February ‘16
Achieving Success One Icon at a Time

February ‘16
Khaled Fadda…
Khaled Fadda…


    


How did your journey in the business begin?

I discovered my passion for photography late 1996; I pursued this passion as a hobby by photographing my friends and the behind the scenes shots of some video clips. One thing led to the other and I found that my name was demanded and people trusted me. This was very hard back in the days because the photography process was very different. We didn’t have the luxury of seeing pictures before they were printed. I started working in the good old days of negative and slide. I am very proud that I got to work with these tools. I worked with several agencies before I decided to be a professional photographer by the beginning of 2003.


Do you remember your first professional shoot?

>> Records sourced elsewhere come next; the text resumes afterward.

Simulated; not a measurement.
{"material": "amorphous Si₆₁Ca₃₉ oxide", "nominal_atomic_percent": {"Ca": 14.94, "O": 61.69, "Si": 23.37}, "how_its_cells_were_made": "The learned potential PET-MAD-S 1.6 cooled 6 melts of about 100 atoms (starting temperature 3700 to 4300 K) at 82 to 94 K/ps, with its pressure corrected to DFT's, to 45% of their starting temperature, and then to 300 K in a few ps. VASP, in r²SCAN+rVV10 without spin, then relaxed each glass's atoms and volume at 0 K. Springs kept the hot anions from pairing. So fast a quench leaves more disorder than a real glass has, and the composition may really crystallise or unmix.", "cell": "Number 2 of 6. One cell's values scatter about the glass's.", "atoms_in_the_cell": {"Ca": 15, "O": 63, "Si": 24}, "structure": {"method": "A learned potential's quench, last relaxed in r²SCAN+rVV10 by our DFT code.", "cubic_cell_side_angstrom": 11.071, "positions_angstrom": {"Ca": [[9.24, 5.29, 7.41], [3.16, 7.79, 7.98], [3.29, 1.6, 4.97], [0.86, 6.2, 2.8], [0.11, 10.3, 3.47], [10.93, 8.62, 7.21], [5.48, 7.58, 2.56], [8.76, 6.94, 0.92], [2.76, 10.66, 10.88], [4.0, 4.54, 3.44], [5.07, 1.43, 1.82], [0.14, 3.56, 5.1], [0.55, 5.28, 9.66], [3.55, 3.52, 10.43], [9.17, 1.45, 7.99]], "O": [[7.36, 0.83, 0.48], [9.23, 10.61, 2.04], [7.09, 5.92, 6.54], [7.84, 1.49, 4.84], [9.18, 3.24, 6.24], [3.09, 1.71, 0.59], [4.08, 9.61, 6.66], [4.71, 9.16, 3.99], [6.07, 1.58, 9.37], [10.11, 10.42, 8.48], [6.93, 10.9, 3.03], [10.49, 7.73, 3.46], [9.59, 7.33, 6.03], [9.33, 3.32, 9.04], [8.97, 5.74, 9.75], [1.48, 3.29, 9.33], [0.77, 2.6, 1.34], [6.8, 5.82, 1.44], [2.61, 5.6, 10.65], [10.12, 4.25, 0.38], [3.25, 6.37, 2.08], [2.87, 2.56, 3.0], [7.18, 4.07, 4.75], [2.22, 0.04, 6.45], [8.59, 9.19, 4.23], [6.98, 7.65, 10.41], [4.6, 0.91, 7.27], [4.32, 3.66, 5.49], [0.37, 5.19, 7.06], [7.02, 10.23, 9.43], [2.31, 8.18, 0.35], [5.19, 3.63, 1.23], [2.59, 1.03, 8.74], [6.83, 2.45, 7.02], [6.0, 8.1, 6.04], [7.61, 3.7, 0.02], [10.6, 4.27, 2.98], [0.43, 9.67, 10.76], [5.52, 6.03, 4.19], [5.46, 7.03, 8.43], [3.02, 5.44, 7.15], [3.19, 9.78, 8.87], [4.57, 3.41, 8.14], [9.77, 0.55, 10.75], [6.28, 10.6, 5.61], [7.81, 8.11, 8.03], [0.32, 1.55, 7.4], [2.33, 2.92, 6.85], [9.1, 8.96, 10.35], [1.66, 0.2, 2.16], [5.04, 10.9, 0.1], [4.58, 7.36, 11.04], [0.88, 7.58, 9.18], [5.29, 1.47, 4.03], [0.0, 7.02, 0.58], [9.3, 2.16, 1.8], [7.48, 8.56, 1.88], [1.71, 5.28, 4.77], [10.85, 10.36, 5.77], [1.65, 7.5, 6.38], [5.7, 5.14, 10.23], [0.81, 1.43, 4.77], [8.11, 6.53, 4.1]], "Si": [[3.36, 10.86, 7.66], [9.25, 7.67, 4.51], [3.62, 3.95, 6.87], [1.64, 2.21, 8.19], [0.7, 0.53, 6.09], [6.92, 5.68, 4.83], [0.82, 8.05, 10.73], [2.06, 1.74, 1.85], [7.73, 2.87, 5.67], [6.6, 7.31, 7.25], [5.52, 2.06, 7.91], [6.35, 4.55, 0.61], [8.92, 4.22, 10.28], [10.16, 10.21, 10.04], [7.72, 8.78, 9.52], [10.46, 3.33, 1.7], [8.01, 9.72, 2.8], [6.54, 0.59, 4.43], [5.69, 6.74, 10.05], [1.6, 5.91, 6.26], [6.31, 0.29, 10.38], [5.17, 9.39, 5.48], [3.14, 6.77, 0.53], [8.89, 0.81, 1.03]]}}, "density": {"method": "The volume that VASP's r²SCAN+rVV10 gave after the learned potential's quench.", "known_error": "It was 4% from the measured density (root mean square) in 45 oxide glasses and dense films.", "g_per_cm3": 2.79}, "thermal_conductivity": {"method": "Calculated by the harmonic theory of Allen and Feldman, in r²SCAN+rVV10 without spin, by our plane-wave PAW DFT code. That relaxed the cell's atoms again at its volume, to 0.003 eV/Å, and found its force constants by perturbation theory, at 500 eV and Γ. They were interpolated to 4×4×4 wavevectors, with the long-ranged forces of the Born charges. A mode's diffusivity sums its couplings to the others by the heat flux, and we gave that sum's delta function a Gaussian's standard deviation of 1.3 meV, which is four spacings of the lower half of the modes. The modes have Bose–Einstein statistics, and the structure is frozen at every temperature. Anharmonicity, the long free paths of sound waves, any electrons' heat and a film's interfaces are left out.", "known_error": "It usually reads low, and it failed its check on films. For about 55 bulk oxide glasses at room temperature, it gave a median 0.8 of the measured value, and 0.65 to 1.1 for eight in ten. About a quarter of those were measured as diffusivities, which we multiplied by our own heat capacities. For 19 oxide and nitride films the median was 0.8 too, but that range was 0.5 to 1.6, and it predicted the changes between one laboratory's films no better than assuming none. In–Zn and In–Ga–Zn oxides read 0.45 to 0.75, and no oxide of Hf or Zr could be checked. Other temperatures are nearly unchecked, and the cold values can be much lower still, as Si₃N₄'s was at 100 K.", "at_300_k_w_per_m_k": 0.853, "along_x_y_and_z_at_300_k_w_per_m_k": [0.882, 0.896, 0.78], "by_temperature_w_per_m_k": {"100 K": 0.464, "150 K": 0.624, "200 K": 0.728, "250 K": 0.8, "300 K": 0.853, "400 K": 0.924, "500 K": 0.969, "600 K": 0.997}}, "dielectric_response": {"method": "Perturbation theory in r²SCAN+rVV10 by our DFT code, on a shifted 2×2×2 mesh, with the ions' part from the harmonic modes at Γ. One soft mode can dominate that part in a cell.", "known_error": "These weren't themselves checked against measurements. In 356 oxide cells both constants were a median 2% above those of a method in VASP, whose static constant erred by about 25% against measured oxides. That one was 1.6 to 1.8 times too high for five of nine films with much La or Zr, and only 0.4 to 0.6 of the four highest measured constants, those of Nb₂O₅, SrTa₂O₆, LaLuO₃ and a bismuth borate.", "electronic_dielectric_constant": 2.63, "static_dielectric_constant": 8.14, "mean_born_charges_e": {"Ca": 2.36, "O": -1.75, "Si": 3.11}}, "run_times": ["r²SCAN+rVV10 relaxation, perturbation theory with a field and Allen–Feldman sums in our DFT code (102 atoms): 475 s on 16 vCPUs (AMD EPYC)."]}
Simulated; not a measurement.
{"formula": "Ti3Ru4Al", "space_group": "R-3m", "property": "relaxed structure and formation energy", "method": {"name": "r²SCAN", "program": "dft", "known_error": "On alloys and other crystals with few anions or none in our tests, it missed measured formation enthalpies by 0.05 eV per atom and volumes by 1.5% on average. Its competing phases and elements may have used any of our builds. Put on one zero, their energies agreed within 0.13 meV per atom in nine of ten, but about one magnetic run in fifty ended in another state."}, "notes": ["A learned potential took the relaxation's first steps, and DFT finished it. No distortion of lower symmetry was looked for, except any that an order of spins or orbitals brings, so the crystal may be unstable against one.", "The hull is built from a list of measured and predicted phases of these elements, in the same method. Most of those were relaxed by a learned potential and then loosely by DFT, which in a few left the potential's cell as it was.", "In our tests the cohesive energies of 22 transition metals missed by 0.4 eV per atom on average, and a compound carries its elements' errors in proportion.", "The states at the Fermi level are averaged over about 0.1 eV.", "A label such as Ti1 counts that element's sites, in the structure's order.", "The formation energy is relative to ω-Ti (lower in r²SCAN than its usual form), hcp Ru and fcc Al."], "values": {"formation_energy_eV_per_atom": -0.857, "energy_above_hull_meV_per_atom": 7, "cohesive_energy_eV_per_atom": 6.21, "band_gap_eV": 0.0, "states_at_fermi_level_per_eV_per_atom": 0.5, "unenhanced_sommerfeld_coefficient_mJ_per_K2_per_mol_of_atoms": 1.17, "density_g_per_cm3": 8.45, "volume_Å3_per_atom": 14.11, "magnetic_order": "none", "dimensions_of_bonding": 3, "is_polar": false, "nearest_neighbours_Å": {"Ti–Ru": 2.59, "Ru–Al": 2.64}, "neighbours": {"Ti1": "8 Ru (2 at 2.60 and 6 at 2.64 Å) and 6 Ti at 3.09 Å", "Ti2": "8 Ru at 2.59 to 2.69 Å, 3 Al at 3.00 Å and 3 Ti at 3.09 Å", "Ru1": "5 Ti (1 at 2.59, 1 at 2.60 and 3 at 2.61 Å), 3 Al at 2.65 Å and 6 Ru (3 at 3.03 and 3 at 3.08 Å)", "Ru2": "7 Ti (3 at 2.64, 3 at 2.67 and 1 at 2.69 Å), 1 Al at 2.64 Å and 6 Ru at 3.03 Å", "Al": "8 Ru (2 at 2.64 and 6 at 2.65 Å) and 6 Ti at 3.00 Å"}, "lowest_mixture_of_other_formulas": [{"formula": "Ti5Ru6Al", "space_group": "Immm", "share_of_atoms": 0.75, "formation_energy_eV_per_atom": -0.86, "structure_is_from": "Alexandria"}, {"formula": "Ru2TiAl", "space_group": "Fm-3m", "share_of_atoms": 0.25, "formation_energy_eV_per_atom": -0.829, "structure_is_from": "the Materials Project"}], "energy_above_that_mixture_meV_per_atom": -5}, "structure": {"cell": {"a": 4.312, "c": 21.036}, "sites": [["Ti", "3a", 0, 0, 0], ["Ti", "6c", 0, 0, 0.2465], ["Ru", "6c", 0, 0, 0.1234], ["Ru", "6c", 0, 0, 0.3745], ["Al", "3b", 0, 0, 0.5]], "relaxed_in": "r²SCAN", "before_relaxation": {"source": "a guess, made by putting other elements into a known structure and scaling its cell", "space_group": "R-3m", "cell": {"a": 4.324, "c": 21.08}, "sites": [["Ti", "3a", 0, 0, 0], ["Ti", "6c", 0, 0, 0.2469], ["Ru", "6c", 0, 0, 0.1215], ["Ru", "6c", 0, 0, 0.3731], ["Al", "3b", 0, 0, 0.5]]}}, "notes_on_the_results": {"notes": ["The crystal lies 7 meV per atom above another structure of this formula, one built by analogy with a form of Ru₄AlSi₃, in space group I4/mmm. That structure has a formation energy of −0.865 eV per atom and 14.1 Å³ per atom, and is listed with 8 atoms in its primitive cell. On its own mesh of k-points, that structure's gap is zero in r²SCAN.", "No lower state came from starting with parallel spins."]}, "run_times": {"relaxation_and_ground_state": ["The learned potential PET-MAD, first guess at the structure, which DFT may not use (8 atoms): 11 s on 4 vCPUs (Intel Xeon).", "r²SCAN single point, 5 runs (8 atoms): from 8 s (256 k-points, light settings) to 19 s (864 k-points) on 4 vCPUs (Intel Xeon), summing to 67 s.", "r²SCAN relaxation, 2 runs (8 atoms, 5 steps): 8 s (392 k-points) and 19 s (864 k-points) on 16 vCPUs (Intel Xeon).", "r²SCAN single point with band energies (8 atoms, 500 k-points, bands at 213 k-points): 6 s on 16 vCPUs (AMD EPYC).", "Together these used 14 vCPU-minutes."]}}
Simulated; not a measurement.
{"formula": "Sr2GaBr", "space_group": "P2_1/m", "property": "orbital make-up of the electronic states", "method": {"name": "r²SCAN+rVV10, with Löwdin's projections of the states", "program": "our DFT code", "known_error": "In our tests on 61 crystals, our DFT code and VASP agreed within 0.05 eV on a centre and 1 point on a share nine times in ten, but another choice of orbitals often changes a share by 10 to 60% of itself, and typically moves a centre by 0.1 eV, or by 0.3 for an early metal's d and 0.7 for a metal's p."}, "notes": ["Our DFT code projects the states on free atoms' orbitals, made orthogonal by Löwdin's method, and our own script averages over energy, so counts and shares are approximate.", "A shell's centre is the mean energy of the middle 80% of its filled states, over all its element's atoms, and its marks are the means around their 10% and 90% points. Its count includes its share of the bonds, so a formally empty shell has one too.", "Energies are from the Fermi level, and states are counted down to −17 eV. A shell may have gaps between its marks, so its centre is a mean and needn't be a level. Weight in a distant band can pull a mark far out, and the centre too.", "Densities of states are of both spins, and are converged to about 5%, except beside narrow peaks and in dips. Those at the Fermi level are averaged over about 0.1 eV, so beside a steep edge they take in its tail.", "The rest of the states lies in shells that aren't named, such as most elements' outer s, or in no orbital, as between the atoms. Most metals' empty p shells aren't projected on, so their neighbours' counts and shares take in part of that weight.", "The empty d shell of Sr is projected on for the shares, and not for the counts.", "The d shell of Sr is wide enough to take in part of the neighbours' states, so its weight at the Fermi level can be too high.", "These states are calculated without spin–orbit coupling, which would split Br 4p."], "caution": "The crystal's structure or ground state is in some doubt; see the notes after the results.", "structure": {"cell": {"a": 6.324, "b": 4.451, "c": 9.137, "beta": 101.77}, "sites": [["Sr", "2e", 0.1705, 0.25, 0.1503], ["Sr", "2e", 0.312, 0.25, 0.6997], ["Ga", "2e", 0.6281, 0.25, 0.042], ["Br", "2e", 0.7753, 0.25, 0.5792]], "relaxed_in": "r²SCAN+rVV10", "starting_structure": "a calculated one from the Alexandria database"}, "values": {"filled_shells": {"Ga 4s": {"electrons_per_atom": 1.4, "centre_eV": -5.82, "lower_mark_eV": -7.5, "upper_mark_eV": -3.5}, "Ga 4p": {"electrons_per_atom": 3.2, "centre_eV": -1.33, "lower_mark_eV": -4.3, "upper_mark_eV": -0.3}, "Br 4p": {"electrons_per_atom": 5.7, "centre_eV": -6.22, "lower_mark_eV": -6.8, "upper_mark_eV": -5.7}}, "states_at_the_fermi_level_per_eV_per_atom": 0.15, "mean_states_per_eV_per_atom_in_ranges_from_the_fermi_level": {"−1.5 to 0 eV": 0.45, "−0.3 to 0 eV": 0.47, "0 to 0.3 eV": 0.22, "0 to 1.5 eV": 0.64}, "shares_at_the_fermi_level_percent": {"Sr 4d": 60, "Ga 4p": 27, "Br 4p": 2, "Ga 4s": 1, "the rest": 10}, "states_at_the_fermi_level_per_eV_per_atom_of_its_element": {"Sr 4d": 0.18, "Ga 4s": 0.006, "Ga 4p": 0.16, "Br 4p": 0.015}}, "ground_state": {"method": "r²SCAN+rVV10", "program": "our DFT code", "energy_above_hull_meV_per_atom": 1, "magnetic_order": "none"}, "notes_on_the_results": {"notes": ["Within 1.5 eV of the Fermi level the density of states, per eV and atom and averaged over about 0.1 eV, is highest (0.88) at +1.35 eV. Within 1.5 eV of the Fermi level it is lowest (0.13) at +0.05 eV.", "The remaining notes are on the crystal's structure and ground state.", "The ground state's bands, in r²SCAN+rVV10, touch or overlap only slightly, and that functional can close a real gap."]}, "run_times": {"this_property": ["Our DFT code, r²SCAN+rVV10 single point with density of states, 2 runs (8 atoms, 192 k-points, 1,320-point k-mesh for the density of states): 27 to 41 s each on 16 vCPUs.", "Of these, the runs added for the analysis of the shells (methods run: r²SCAN+rVV10) used 7.2 vCPU-minutes.", "Of these, the runs added for the analysis of the Fermi level (methods run: r²SCAN+rVV10) used 11 vCPU-minutes.", "A calculation may also rest on runs that weren't added for it."]}}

My first professional shoot was for Saber Rebai’s album ‘Khallas Tarak’ (Take Your Revenge). My first album poster was for Assi Hallani’s ‘Mali Saber Ya Nas’ (I Have No Patience).


With the technology revolution invading the world, how far has the creative process changed since you started?

It changed a lot. As I mentioned earlier I started working with the negative and slide, back then we took lots of time just to produce a simple photo. The process was very risky and it required a whole production process. Besides, at any point the negative was at risk to be deformed and you don’t have a backup for it. Now everything is easy and handy.


What is your favourite type of photography? And where do you find inspiration?

I simply like shooting people. My inspiration is driven by many factors: Teamwork, an idea that hits me, a movie scene I saw or a conversation I had with someone.


Did you reach your dream?

Around 90% yes. One of my friends once asked me, “what you aim to do in the future?”. I told her I wish to be a role model for the younger generation of photographers. I receive a lot of requests from aspiring photographers and I try to help them all, I ask them to send me their pictures and help them as much as possible.